Back in 2004, PETA launched our Holocaust on Your Plate (HOYP) traveling display, which juxtaposes images of animals in slaughterhouses and factory farms with images of humans in Nazi concentration camps. The display was inspired by a passage from Nobel-prize–winning Jewish author Isaac Bashevis Singer’s book, The Letter Writer: “In relation to them, all people are Nazis; for the animals it is an eternal Treblinka.” This struck a chord with one of our Jewish staffers, who proposed the idea of creating a display that he hoped would encourage people to consider that the same mindset that allows the routine and systematic murder of animals also allows the routine and systematic murder of human beings.

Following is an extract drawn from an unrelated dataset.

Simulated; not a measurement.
{"material": "amorphous Ba₀.₆Ca₀.₄O₁ on GaN", "family": "amorphous insulators on GaN and silicon carbide", "design": {"channel": "GaN", "host": "Ba", "guest": "Ca", "share": 0.4, "nitrogen": 0}, "what": "one periodic stack of amorphous Ba₀.₆Ca₀.₄O₁ and GaN(0001), with two interfaces", "formula": "Ba30Ca20Ga120H18N120O59", "method": "Quenched from the melt with the learned potential PET-MAD, and partly relaxed in r²SCAN with the channel's inner planes held. The barriers use this stack's line-up, HSE06 edges for the channel, and dielectric-dependent PBE0 edges for the vibrating glass. The channel is two mirrored halves, whose backs are capped with hydrogen and face each other across a gap.", "check_against_measurements": {"summary": "Barriers for holes were compared with 18 photoemission values from three groups, mostly of simple oxides on GaN. A change of insulator within one group's values was 0.63 eV off, against 1.03 eV for predicting no change, but among the metal oxides alone it was hardly better than predicting no change. Barriers for electrons failed the same check (1.6 eV off, no better than no change), and oxynitrides, the interface's own dipole and the other properties are unchecked.", "properties": {"barrier for holes": {"bar": "missed, with an error in a change of 0.63 eV, where 0.5 was allowed and predicting no change gives 1.03", "least_change_taken_as_resolved": "0.65 eV"}}, "failed": {"barrier for electrons": "an error in a change of 1.63 eV, against a bar of 0.50 and 1.60 for predicting no change"}}, "known_limit": "Against 12 measured cases on GaN and SiC, ten of this method's conduction edges were within about 0.8 eV, as often high as low. MgO's was about 3 eV too low, and that of an oxide of Al and Ti 1.5 eV too high. So a change in the barrier for electrons between insulators was no better than predicting 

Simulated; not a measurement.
{"material": "I4₁md NbAs(101) on R-3m YOF(0001)", "family": "metals on semiconductors and insulators", "design": {"substrate": "YOF", "film": "NbAs", "fit": 1}, "method": "One abrupt interface between two stoichiometric slabs in vacuum, at 0 K, with the film strained to the substrate. Indices are on the axes of each space group's standard setting. Each crystal was relaxed beforehand in r²SCAN+rVV10 in VASP. The learned potential PET-MAD ranked its faces and endings, and with D3 chose the arrangement, and but for magnetic metals and some other magnets set the film's thinning and inner displacements and each slab's far face, which DFT holds as they are. r²SCAN+rVV10 in our DFT code (PAW, 480 eV, dipole correction) relaxed up to 6 Å on each side of the interface, and the same atoms of each slab alone, for up to three pairs of endings. The values are those of the pair with the highest work of separation less the cost of its two cuts, which is the potential's less what the bare slabs gain in DFT. Band edges are those of the unstrained bulk crystals in HSE06, plus any spin–orbit shift from r²SCAN in VASP, lined up by the atoms' potentials in each slab's middle, and followed to the interface along any field there.", "check_against_measurements": {"summary": "The barriers were compared with published measurements on 249 pairs, whatever face was measured and with a pair's two barriers related by its measured gap, and were 0.45 eV off for electrons and 0.53 for holes (root mean square), with the largest misses on wide gaps. Their differences between two substrates under one metal beat predicting none, though for electrons only narrowly without the gaps of over 5 eV, but those between two metals on one substrate didn't: they were 0.44 eV off against 0.38, though 70% of those measured at 0.2 eV or more had the right sign. The works were compared with those of 62 pairs, mostly from liquid drops on ceramics or glass and then raised by 28% (the median by which the solid metals' calculated surface energies exceed their liquids' measured surface tensions), and were 0.76 J/m² too high on average, most of all on nitrides, SiC and diamond, and their differences were worse than predicting none (1.04 against 0.54 J/m²). The dipole is unchecked. Where two metals' barriers were calculated to differ by 0.65 eV or more, the measured difference was typically a third of that, so a ranking of metals is the calculation's, and may not hold in real contacts. The 25 electron barriers that were calculated at 0.6 eV or less, with 1.5 eV or more for holes, were 0.5 eV too low on average. About a fifth of the library was added after this comparison: most of its magnets, ordered alloys and semimetals, every crystal of over 24 atoms, and those with Pr, Nd or a noble gas. Eleven electron barriers with those metals, seven of them Cr's, were then 0.77 eV off, or 0.43 without Cr on BN, which was 2.2 eV too low. Three more were stopped unfinished.", "properties": {"electron barrier": {"bar": "missed, with an error in a change of substrate of 0.63 eV, against a bar of 0.40 and 1.31 for predicting no change", "least_change_taken_as_resolved": "0.65 eV"}, "hole barrier": {"bar": "missed, with an error in a change of substrate of 0.80 eV, against a bar of 0.40 and 1.71 for predicting no change", "least_change_taken_as_resolved": "0.8 eV"}}, "failed": {"a barrier's change between two metals on one substrate": "an error of 0.44 eV, against a bar of 0.40 and 0.38 for predicting no change", "work of separation": "an error in a change of 1.04 J/m², against a bar of 0.45 and 0.54 for predicting no change"}}, "known_limit": "Against measurements of liquid metals on crystals with a gap, this method's works of separation did worse than predicting no change. They are those of ideal, clean faces, and can be many times the measured ones, above all on diamond, SiC and nitrides. Our DFT code often warns that a k-mesh, which is shifted off Γ, lacks the crystal's symmetry. For 107 bulk crystals with that warning, the HSE06 gaps were within 0.1 eV of VASP's. Its effect on the slabs is untested.", "warnings": ["Nothing tests how far the two crystals would react in time, or whether this interface could be grown. Other faces, endings or oxygen contents can give very different values."], "caution": "Some of these results are doubtful; see the notes after them.", "substrate": {"formula": "YOF", "space_group": "R-3m", "lattice_lengths_A": [3.786, 3.786, 18.832], "face": "(0001)", "cells_in_the_ending": 1, "outer_planes_before_relaxing": "F, Y at 1.0 Å, O at 1.6 Å", "on_the_relaxed_bare_face": "each element's outermost atom lies at a depth of 0.0 Å for F, 1.1 Å for Y and 1.6 Å for O", "hse06_gap_eV": 6.66, "r2scan_rvv10_gap_without_spin_orbit_coupling_eV": 5.47, "spin_orbit_coupling_included": true, "bare_ionisation_energy_eV": 7.53, "bare_electron_affinity_eV": 0.87}, "film": {"formula": "NbAs", "space_group": "I4_1md", "lattice_lengths_A": [3.454, 3.454, 11.718], "face": "(101)", "cells_in_the_ending": 1, "outer_planes_before_relaxing": "As, Nb at 0.6 Å, Nb at 1.4 Å, As at 2.5 Å", "on_the_relaxed_bare_face": "each element's outermost atom lies at a depth of 0.0 Å for As and 0.6 Å for Nb", "note": "The lattice lengths are the unstrained crystal's, and the bare levels the strained film's.", "bare_work_function_eV": 4.51}, "fit": "4 cells of NbAs(101) on 7 of YOF(0001), with [11-1] along [10-10], in 86.9 Å² and 190 atoms; the film is strained by +4.4% and −1.4% in the plane and −0.7% along its normal", "values": {"electron_barrier_eV": 2.26, "hole_barrier_eV": 4.4, "work_of_separation_J_per_m2": 0.62, "shortest_distance_across_A": 2.11, "interface_dipole_eV": 1.38}, "standard_errors": {}, "definitions": {"electron_barrier_eV": "The substrate's conduction edge less the Fermi level.", "hole_barrier_eV": "The Fermi level less the substrate's valence edge.", "work_of_separation_J_per_m2": "The energy to part the interface into two relaxed slabs, with the film still strained.", "shortest_distance_across_A": "The shortest distance between an atom of the substrate and one of the film.", "interface_dipole_eV": "How far joining raises the film's levels against the substrate's, from where a common vacuum level puts them."}, "search": ["the learned potential PET-MAD, with D3's dispersion, relaxed 32 placings of 2 pairs of endings, and has a work of separation of 0.81 J/m² for this one", "YOF ends, before relaxing and in one cell of its face, in F, Y at 1.0 Å, O at 1.6 Å", "NbAs ends, before relaxing and in one cell of its face, in As, Nb at 0.6 Å, Nb at 1.4 Å, As at 2.5 Å"], "other_endings": ["in the same DFT with NbAs ending in As, As at 0.8 Å, Nb at 1.4 Å, Nb at 2.2 Å, which ranks 0.47 J/m² behind: electron barrier 4.43 eV, hole barrier 2.23 eV, dipole +0.00 eV and work of separation 0.32 J/m², with a bare work function of 5.30 eV for NbAs and As–F nearest across (its joined cell's furthest atom, of F, moved 0.12 Å)"], "bonding": "shortest distance across 2.11 Å (Nb–F, the film's atom first); contacts within 1.17 times their covalent radii and 0.7 Å of both atoms' shortest: Nb–F 4.6 per nm² at 2.11–2.35 Å, As–Y 3.5 per nm² at 3.10–3.44 Å", "structure": {"cell_A": [[0.0, 6.558, 0.0], [-13.251, -3.279, 0.0], [0.0, 0.0, 46.08]], "symbols": "F Y O O Y F F Y O O Y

The HOYP display—which was also funded by a Jewish PETA member—traveled all over the U.S., where it sparked a tremendous amount of debate and discussion about both animal rights and human rights issues. Then across the pond, PETA Germany took the idea and ran with it. And that’s where the trouble began. Yesterday, Germany’s high court banned PETA Germany’s Holocaust display, stating that it would have made “the fate of the victims of the Holocaust appear banal and trivial.”
This ruling left the staffers of PETA Germany scratching their heads, because the display only renders the humans’ suffering “banal and trivial” if the animals’ suffering is considered banal and trivial. Which is the whole point of the display …
Anyway, PETA Germany is, of course, appealing the ruling, and it is confident that free speech will win out in the end.
So what do you think, PETA Files readers? Did the campaign go too far? Was the German high court justified in banning it—or should free speech have reigned supreme?